Network interface cards are ubiquitous technology, but SmartNICs are relatively new. A SmartNIC essentially works as both a small computer and NIC at the same time, which enables the NIC to take on certain compute tasks that the CPU would otherwise perform. In 2020, VMware jumped into creating software to support SmartNICs with its Project Monterey initiative.
SmartNICs alone won't change the way data centers run, but by combining VMware's ESXi hypervisor with the SmartNIC platform, you can accelerate networking and compute performance. Although SmartNICs might not change data center operations the same way the hypervisor did, SmartNICs have the potential to become as useful and ubiquitous as other key VMware products, such as NSX.
What is a SmartNIC?
A SmartNIC simultaneously operates as both a single-board computer and a NIC. With a microcomputer on it, the NIC can perform tasks such as encryption, offloading that duty from the main CPU. However, a SmartNIC only possesses a single microcomputer at the card layer, which means only a single application can run on this advanced RISC machine (ARM) platform.
VMware's Project Monterey aims to put a separate ESXi hypervisor at the SmartNIC level. SmartNICs already run ARM chips, but since VMware now enables its hypervisor to run on ARM, two hypervisors can share the same host.
An ESXi hypervisor on a SmartNIC can run the virtual networking, security and storage workloads that you would normally deploy from VMware Cloud Foundation.

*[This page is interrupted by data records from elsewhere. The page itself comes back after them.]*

compound & space group & case & functional & V/N [Å³ per atom] & measured \\
\hline
SrAl4 & I4/mmm, #139 & biaxial ε_∥ = +0.8%, (100) plane & PET-MAD-S 1.6 (machine-learned potential) & 22.4 & - \\
ScBAlN3 & P3m1, #156 & - & DFT-r2SCAN & 10.2 & - \\
InGa5Al2Sb8 & Cm, #8 & - & DFT-PBEsol & 29.5 & - \\
As2S2Te & I41md, #109 & - & rev-vdW-DF2 & 25.7 & - \\
HfNb2CN2 & Imm2, #44 & uniaxial strain ε = -2.4% along [010] & PET-MAD-S 1.6 (machine-learned potential) & 11.2 & - \\
MnFe2CoPt8 & Pmm2, #25 & - & MACE-MPA-0 (machine-learned potential) & 14.7 & - \\
CuTl5Se8 & P-42m & - & DFT (LDA) & 27.6 & - \\
MgCo6P4 & P-6m2, #187 & uniaxial strain ε = -1% along [0001] & PET-OMAD-S (machine-learned potential) & 11.0 & unstrained MgCo6P4 (P-6m2): volume = 11.62 Å³/atom (diffraction) \\
TaVNbCN2 & Amm2, #38 & - & DFT-PBEsol & 10.7 & - \\
In & I-43d, #220 & - & optB88-vdW & 28.6 & In (I4/mmm): volume = 25.49 Å³/atom (diffraction) \\
Nb2NiCo3 & P63/mmc, #194 & - & DFT-PBEsol & 12.3 & - \\
Ba2LaTaO6 & R-3, #148 & - & DFT-PBEsol & 16.0 & - \\
Mg3ZnO4 & Pm-3m & - & DFT-PBEsol & 9.4 & - \\
Pb & Im-3m, #229 & - & DFT-r2SCAN & 31.1 & Pb (Fm-3m): volume = 30.33 Å³/atom (diffraction) \\
Ta2WRu & P4/mmm, #123 & uniaxial strain ε = +3% along [110] & DFT-PBE & 16.7 & - \\
SrCu2O2 & I41/amd & +2% biaxial strain in the (110) plane & PET-OMat-S (machine-learned potential) & 15.2 & - \\
In2Ga2Se3Te & P3m1, #156 & biaxial ε_∥ = +0.5%, (0001) plane & PBE+D3(BJ) & 28.5 & - \\
SrZrO3 & Pnma, #62 & - & DFT-PBEsol & 13.7 & volume = 13.79 Å³/atom (diffraction) \\
Y2GaP3 & P-6m2 & - & PET-OMat-S (machine-learned potential) & 21.4 & - \\
Ge3Si7 & Imm2, #44 & biaxial ε_∥ = -1.6%, (001) plane & Tersoff (force field) & 20.4 & - \\
NiCu2 & I4/mmm & - & MEAM (force field) & 11.5 & - \\
CdHgSeTe & Pmm2 & -3% biaxial strain in the (001) plane & DFT-PBE & 32.5 & - \\
Ta4CrC5 & R-3m, #166 & biaxial ε_∥ = -0.5%, (10-10) plane & PET-OMat-S (machine-learned potential) & 10.7 & - \\
In3AlAs4 & Cm, #8 & - & DFT-r2SCAN & 26.9 & - \\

Why run ESXi on a SmartNIC?
What you use an ESXi hypervisor on a SmartNIC for depends on your security and performance requirements.
For security concerns, you can use a SmartNIC to airgap traffic moving from one hypervisor to another. Combine this capability with VMware's NSX microsegmentation and intrusion detection system technologies to enhance virtual workload protection without affecting that workload's performance or function.
Project Monterey can also enhance performance by securely exposing key accelerators to hosts in clusters through APIs for functions such as compression, encryption and encoding. This setup does not affect CPU performance. ARM architecture also lacks the speed limitations of motherboard architecture.
The future of VMware and SmartNICs
Although security and performance use cases take center stage in the discussion surrounding SmartNICs, ESXi on SmartNICs could open up other opportunities in the future. For example, Nvidia partnered with VMware in September 2020 to enable VMware customers to run Nvidia vGPUs on VMware technology. I predict VMware and Nvidia could potentially partner again to expand GPU grid technology and create new use cases for SmartNICs.
Although SmartNICs might not yet enable you to reduce hosts from four sockets to two, you can use them to increase workload density. For example, SmartNICs can help reduce the load security like encryption creates on main CPUs.